According to the dialogue quotes, what did the vanity license plates on the algebra teacher's Fiero say?

- [Supplied passage]
───
Lexie: I'm sorry. I feel like I'm interrupting something.
Cassidy: No, we were just catching up.
Axl: Well, this could not get any weirder.
Ashley: Hi, Axl. A white wolf came to me in a dream and told me if I sacrificed my hair, you'd come back to me. [hands Axl a plastic baggy of human hair] You should probably make that into tea and drink it.
Axl: Oh.

Quote from Sean Donahue

Sean: I seem to recall somebody wanting to go to the Chancellor's Ball.
Sue: Wait, who told you? How did you know about that?
Sean: You did. Back when I was over here helping you with your desk, you were saying you weren't sure if you were gonna go 'cause you didn't have a date. And I was walking on my campus yesterday and it was really warm and pretty out and I remembered this word you made up when we were young to describe days like that where it suddenly is warm again.
Sue: Springalicious?
Sean: Springalicious. [chuckles] And it made me think of you and I was like, "Why am I thinking of Sue right now?" And then I remembered this was your weekend. So, Suzy Q, on this beautiful springalicious occasion, may I have the honor of escorting you to the Chancellor's Ball?
Sue: Oh, Sean. Don't you have a cellphone? You could call ahead first? I actually have a date.
Sean: Oh. [chuckles] Yeah, I didn't -- I didn't call because I thought the surprise would be nice. That was dumb. I just figured third time was the charm, you know. You're gonna owe me for tux rentals if I keep this up. But, hey, the important thing is that you're happy. I just wanted to make sure you had the chance to go.
Sue: Wait! Wait, wait, wait. Do you have to go already? Why don't you stay a while. We could get a pizza or hang out or something. I promise I won't make you put together any more furniture.
Sean: I- No, no. I- It's okay. I should get back to Orson, spend some time with my folks before going up to school, and, uh, yeah. Have fun at the ball, Suzy Q. You deserve it.

Quote from Mike

Mike: It's what high schoolers do. They take risks and do dumb pranks.
Brick: Did you ever do anything like that?
Mike: Oh, you kidding me? When I was in high school, we had this algebra teacher, total jerk.He drove a Fiero with vanity license plates that said "COOLGUY." A little tip anybody who has plates that say "COOLGUY," not a cool guy. So, I had this buddy that was a mechanic, and one night when Mr. Coolguy was at some band concert, me and a bunch of guys took apart his Fiero and rebuilt it in the library.
Brick: Why would you do that to a library?
Mike: The library was fine. You're missing the point. It was just a prank. It's what kids do.
Brick: My friends and I have never done that.
Mike: Well, you guys are a bunch of nerds.
───
- [Records shown]
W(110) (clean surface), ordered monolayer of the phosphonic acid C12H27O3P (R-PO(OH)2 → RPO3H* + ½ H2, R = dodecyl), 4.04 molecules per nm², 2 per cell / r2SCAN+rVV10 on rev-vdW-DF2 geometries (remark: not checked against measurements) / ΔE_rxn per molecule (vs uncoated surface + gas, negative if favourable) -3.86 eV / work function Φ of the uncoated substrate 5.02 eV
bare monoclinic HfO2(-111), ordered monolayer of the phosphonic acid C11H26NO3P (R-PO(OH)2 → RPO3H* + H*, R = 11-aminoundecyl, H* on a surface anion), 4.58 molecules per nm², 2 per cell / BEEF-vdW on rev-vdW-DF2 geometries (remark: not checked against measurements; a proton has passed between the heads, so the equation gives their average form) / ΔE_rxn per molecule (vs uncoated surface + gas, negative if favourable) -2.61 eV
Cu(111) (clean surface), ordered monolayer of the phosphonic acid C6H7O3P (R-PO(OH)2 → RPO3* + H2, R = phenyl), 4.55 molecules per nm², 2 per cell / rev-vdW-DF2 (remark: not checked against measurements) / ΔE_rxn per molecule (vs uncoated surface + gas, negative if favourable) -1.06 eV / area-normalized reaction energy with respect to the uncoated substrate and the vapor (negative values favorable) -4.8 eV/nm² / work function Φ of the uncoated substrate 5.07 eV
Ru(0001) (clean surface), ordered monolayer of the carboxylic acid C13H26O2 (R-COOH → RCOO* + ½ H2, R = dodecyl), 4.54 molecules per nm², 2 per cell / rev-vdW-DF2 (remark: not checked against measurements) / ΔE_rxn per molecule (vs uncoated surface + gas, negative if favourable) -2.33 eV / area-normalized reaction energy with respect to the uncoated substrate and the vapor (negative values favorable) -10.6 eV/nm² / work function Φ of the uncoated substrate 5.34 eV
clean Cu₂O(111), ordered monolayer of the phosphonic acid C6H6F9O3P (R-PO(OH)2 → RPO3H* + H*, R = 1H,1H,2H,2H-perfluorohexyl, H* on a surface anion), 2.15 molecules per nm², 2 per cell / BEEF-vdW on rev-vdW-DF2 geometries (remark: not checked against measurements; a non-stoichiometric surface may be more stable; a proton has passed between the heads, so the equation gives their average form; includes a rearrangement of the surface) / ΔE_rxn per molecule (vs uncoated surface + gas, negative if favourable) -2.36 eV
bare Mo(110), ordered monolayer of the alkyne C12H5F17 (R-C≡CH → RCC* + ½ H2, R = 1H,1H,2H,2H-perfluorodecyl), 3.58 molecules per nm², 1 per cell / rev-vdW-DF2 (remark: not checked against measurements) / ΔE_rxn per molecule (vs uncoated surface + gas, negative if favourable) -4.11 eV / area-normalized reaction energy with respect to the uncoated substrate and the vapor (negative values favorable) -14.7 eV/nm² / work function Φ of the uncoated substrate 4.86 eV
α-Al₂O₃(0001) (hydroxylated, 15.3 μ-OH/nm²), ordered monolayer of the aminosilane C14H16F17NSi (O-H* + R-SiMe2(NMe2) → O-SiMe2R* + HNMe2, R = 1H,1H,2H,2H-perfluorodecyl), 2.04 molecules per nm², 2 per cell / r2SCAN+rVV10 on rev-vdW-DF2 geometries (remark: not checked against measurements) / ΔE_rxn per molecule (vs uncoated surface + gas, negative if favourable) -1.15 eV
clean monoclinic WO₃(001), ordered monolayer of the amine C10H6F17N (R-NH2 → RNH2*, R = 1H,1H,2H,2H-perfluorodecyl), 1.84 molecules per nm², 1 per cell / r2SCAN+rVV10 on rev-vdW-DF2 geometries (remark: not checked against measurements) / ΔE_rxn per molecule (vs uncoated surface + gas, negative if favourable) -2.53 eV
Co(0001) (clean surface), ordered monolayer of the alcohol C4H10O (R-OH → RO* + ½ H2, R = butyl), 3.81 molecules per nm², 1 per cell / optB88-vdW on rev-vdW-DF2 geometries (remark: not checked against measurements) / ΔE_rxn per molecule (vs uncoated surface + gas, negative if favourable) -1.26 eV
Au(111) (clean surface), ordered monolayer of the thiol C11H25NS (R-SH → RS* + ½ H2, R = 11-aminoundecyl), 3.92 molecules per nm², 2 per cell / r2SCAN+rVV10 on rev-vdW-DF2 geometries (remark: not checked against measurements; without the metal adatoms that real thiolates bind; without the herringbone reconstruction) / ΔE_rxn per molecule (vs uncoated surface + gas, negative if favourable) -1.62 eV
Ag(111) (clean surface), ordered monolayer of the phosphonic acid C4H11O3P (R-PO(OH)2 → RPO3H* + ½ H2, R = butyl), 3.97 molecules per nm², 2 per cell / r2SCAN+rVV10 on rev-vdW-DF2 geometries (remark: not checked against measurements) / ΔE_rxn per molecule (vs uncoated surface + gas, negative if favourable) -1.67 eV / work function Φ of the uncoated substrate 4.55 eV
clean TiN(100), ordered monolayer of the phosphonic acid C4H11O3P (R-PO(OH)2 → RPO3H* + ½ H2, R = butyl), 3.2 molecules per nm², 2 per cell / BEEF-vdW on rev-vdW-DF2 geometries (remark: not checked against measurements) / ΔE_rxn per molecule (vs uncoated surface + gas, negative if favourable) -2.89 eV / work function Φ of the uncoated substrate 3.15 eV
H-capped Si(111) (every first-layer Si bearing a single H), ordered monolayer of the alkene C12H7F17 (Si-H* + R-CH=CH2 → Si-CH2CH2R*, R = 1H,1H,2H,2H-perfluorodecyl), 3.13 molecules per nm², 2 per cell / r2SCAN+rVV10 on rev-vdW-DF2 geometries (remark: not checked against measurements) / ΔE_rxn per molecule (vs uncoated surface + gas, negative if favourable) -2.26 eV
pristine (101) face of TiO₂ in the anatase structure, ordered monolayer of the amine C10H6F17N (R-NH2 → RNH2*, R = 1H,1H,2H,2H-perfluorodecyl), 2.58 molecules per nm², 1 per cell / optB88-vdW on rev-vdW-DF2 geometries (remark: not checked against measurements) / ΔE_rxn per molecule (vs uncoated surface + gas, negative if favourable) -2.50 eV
───
- [Answer section]
"COOLGUY"